Academic policy debates, Authoritarian governance, Intellectual innovations in policy fields, Intellectual-state relations, Minzu policy/ethnic policy, Post-Mao China

Subject Categories

Social and Behavioral Sciences


How do intellectual innovations in policy fields occur under authoritarian China? In this study, I answer this question through a political-sociological investigation of the academic policy debates of the People’s Republic of China about its ethnic minority policy (a.k.a. “minzu policy”) in the Post-Mao period. Building off existing literature, I propose a theory of academic policy debates. This theory is predicated upon the political-institutional context of a policy subsystem and the internal dynamics of the knowledge community. My central argument can be summarized as follows: academic policy debates in Post-Mao China vary along two dimensions – the level of academic politicization and the theoretical heterogeneity; consequently, a debate on a given topic is a function of a) the level of conflict within the policy subsystem and b) the level of fragmentation within the knowledge community. To demonstrate this theory, I trace the changes in the conflict of policy subsystem, the fragmentation in the knowledge community, and the character of academic policy debates regarding China’s ethnic minority policy from 1979 to 2017. As I show, during this period, academic debates about minzu policy went from moderate-to-intense debate within the minzu studies paradigm to a heightened inter-paradigm debate – as the conflict among policy elites and fragmentation within the knowledge community increased – only to become somewhat moderated following the direct intervention of the party leadership to unify policy discourse.
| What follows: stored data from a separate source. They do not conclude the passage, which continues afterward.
{"formula": "Ba1 O6 Sr1 Zr2", "sg": "Imm2", "xc": "MS2", "calculated smallest direct gap [eV]": 3.881}
{"formula": "Al2 Ru1 Zr1", "sg": "F-43m", "xc": "LDA", "calculated smallest direct gap [eV]": 0.311}
{"formula": "Al2 In1 Sb3", "sg": "Pmn2_1", "xc": "LDA", "calculated smallest direct gap [eV]": 0.717}
{"formula": "CsI2", "sg": "C2/m", "xc": "RS-DDH", "calculated smallest direct gap [eV]": 3.120}
{"formula": "Cu2 Se1 Sn1 Te3 Zn1", "sg": "Cm", "case": "+1% biaxial strain in the (001) plane", "xc": "HSE06", "remark": "doubtful", "calculated smallest direct gap [eV]": 0.549}
{"formula": "GaS", "sg": "R3m", "case": "+1.5% biaxial strain in the (0001) plane", "xc": "r2SCAN0", "calculated smallest direct gap [eV]": 3.299, "lab value": "unstrained GaS (P63/mmc): smallest direct gap 2.92 eV (modulated reflectance at room temperature)"}
{"formula": "At1 Bi1 S1", "sg": "P2_1/m", "case": "+4.5% uniaxial strain along [100], other dimensions held", "xc": "HSE06+D3(BJ)", "calculated smallest direct gap [eV]": 2.010}
{"formula": "SrCdAsI", "sg": "R-3m", "case": "+2% biaxial strain in the (0001) plane", "xc": "LDA (VWN)", "calculated smallest direct gap [eV]": 0.350}
{"formula": "Li2HfI6", "sg": "R-3", "xc": "r2SCAN", "calculated smallest direct gap [eV]": 2.519}
{"formula": "orthorhombic Bi2S3", "case": "-0.75% biaxial strain in the (100) plane", "xc": "evGW0@r2SCAN", "calculated smallest direct gap [eV]": 1.941, "lab value": "Bi2S3 (Pnma): smallest direct gap 1.7 eV (electrodeposited film)"}
{"formula": "B1 I1 N2 Sr2", "sg": "R-3m", "xc": "M05", "calculated smallest direct gap [eV]": 5.341}
{"formula": "Al1 Au2 In1 S2 Se2", "sg": "C2", "case": "-3% biaxial strain in the (010) plane, other dimensions held", "xc": "GLLB-SC", "calculated smallest direct gap [eV]": 3.024}
{"formula": "Ga1 In3 Mg2 O8", "sg": "R-3m", "case": "-2.4% biaxial strain in the (11-20) plane", "xc": "HSE06", "calculated smallest direct gap [eV]": 3.760}
{"formula": "KO", "sg": "C2/m", "xc": "GW (G0W0 from r2SCAN)", "calculated smallest direct gap [eV]": 4.663}
{"formula": "ordered Mg0.5Cd0.5S", "sg": "R3m", "xc": "TASK", "calculated smallest direct gap [eV]": 3.558}
{"formula": "CsCaCO3F", "sg": "P-6m2", "xc": "HSE06", "calculated smallest direct gap [eV]": 6.119}
{"formula": "Ag2 Hf1 Te4 Zn1", "sg": "I-4", "xc": "HSE06", "calculated smallest direct gap [eV]": 2.072, "direction-averaged hole mass mh (harmonic mean) [mₑ]": 0.520}
{"formula": "In1 O4 P1", "sg": "Cmmm", "case": "+5.4% shear strain between [010] and [100]", "xc": "PBEsol", "calculated smallest direct gap [eV]": 1.260}
{"formula": "Zn8SeTe7", "sg": "P-42m", "xc": "GW (G0W0 from r2SCAN)", "calculated smallest direct gap [eV]": 2.398}
{"formula": "Be1 Li2 Si1 Te4", "sg": "I-4", "case": "at 2 GPa", "xc": "HISS", "calculated smallest direct gap [eV]": 2.718}
{"formula": "F1 Hg1 Rb1", "sg": "P4/nmm", "case": "on the lattice of CsHgF", "xc": "WC", "calculated smallest direct gap [eV]": 2.157}
{"formula": "Ag1 F8 La1 Sr2", "sg": "I4/mmm", "case": "on the lattice of Ca2LaAgF8", "xc": "HSE06", "calculated smallest direct gap [eV]": 5.627}
{"formula": "ordered LiSe0.75S0.25", "sg": "P3m1", "xc": "HSE06", "calculated smallest direct gap [eV]": 1.326}
{"formula": "Cu2SiS3", "sg": "Cmc21", "case": "+2% uniaxial strain along [100]", "xc": "r2SCAN+rVV10", "calculated smallest direct gap [eV]": 1.790, "lab value": "unstrained Cu2SiS3 (Cc): band gap 2.56 eV (powder)"}
{"formula": "Ga1 In1 N4 Sc2", "sg": "R3m", "case": "on the lattice of InGaAl2N4", "xc": "PBEsol", "calculated smallest direct gap [eV]": 1.770}
{"formula": "ordered Sn0.5Ge0.25Si0.25", "sg": "C2", "case": "+1.2% uniaxial strain along [100]", "xc": "HSEsol", "calculated smallest direct gap [eV]": 0.451}
{"formula": "Br1 Cs1 I1 K1", "sg": "R3m", "case": "+2% uniaxial strain along [0001]", "xc": "HSE06", "calculated smallest direct gap [eV]": 4.716}
{"formula": "Br1 Ca1 I2 K1", "sg": "P1", "xc": "LDA", "calculated smallest direct gap [eV]": 3.855}
{"formula": "As3 Na1 Zn4", "sg": "R-3m", "xc": "HSE06", "remark": "doubtful", "calculated smallest direct gap [eV]": 0.712}
{"formula": "Ag1 Au3 Li4 Se4", "sg": "C2/m", "case": "on the lattice of Li4AgAu3S4", "xc": "RS-DDH", "calculated smallest direct gap [eV]": 1.892}
{"formula": "As1 Mg1 P1 Sn1", "sg": "I2_12_12_1", "case": "on the lattice of CdSnPAs", "xc": "PBEsol", "calculated smallest direct gap [eV]": 0.821}
{"formula": "H1 K1 Se1", "sg": "R3m", "xc": "HSE06", "calculated smallest direct gap [eV]": 3.803}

This study makes three main contributions: 1) it offers the first systematic study of the dynamics in academic knowledge production behind China’s multiethnic governance since 1979; 2) it provides a political-sociological account of the academic policy debates in Post-Mao based on a diachronic analysis of the minzu debate, thus advancing our theoretical knowledge about the political-sociological conditions for intellectual innovations in contemporary PRC’s policy field; and finally, 3) it suggests insights for understanding intellectual innovations in policy fields under authoritarian regimes more broadly.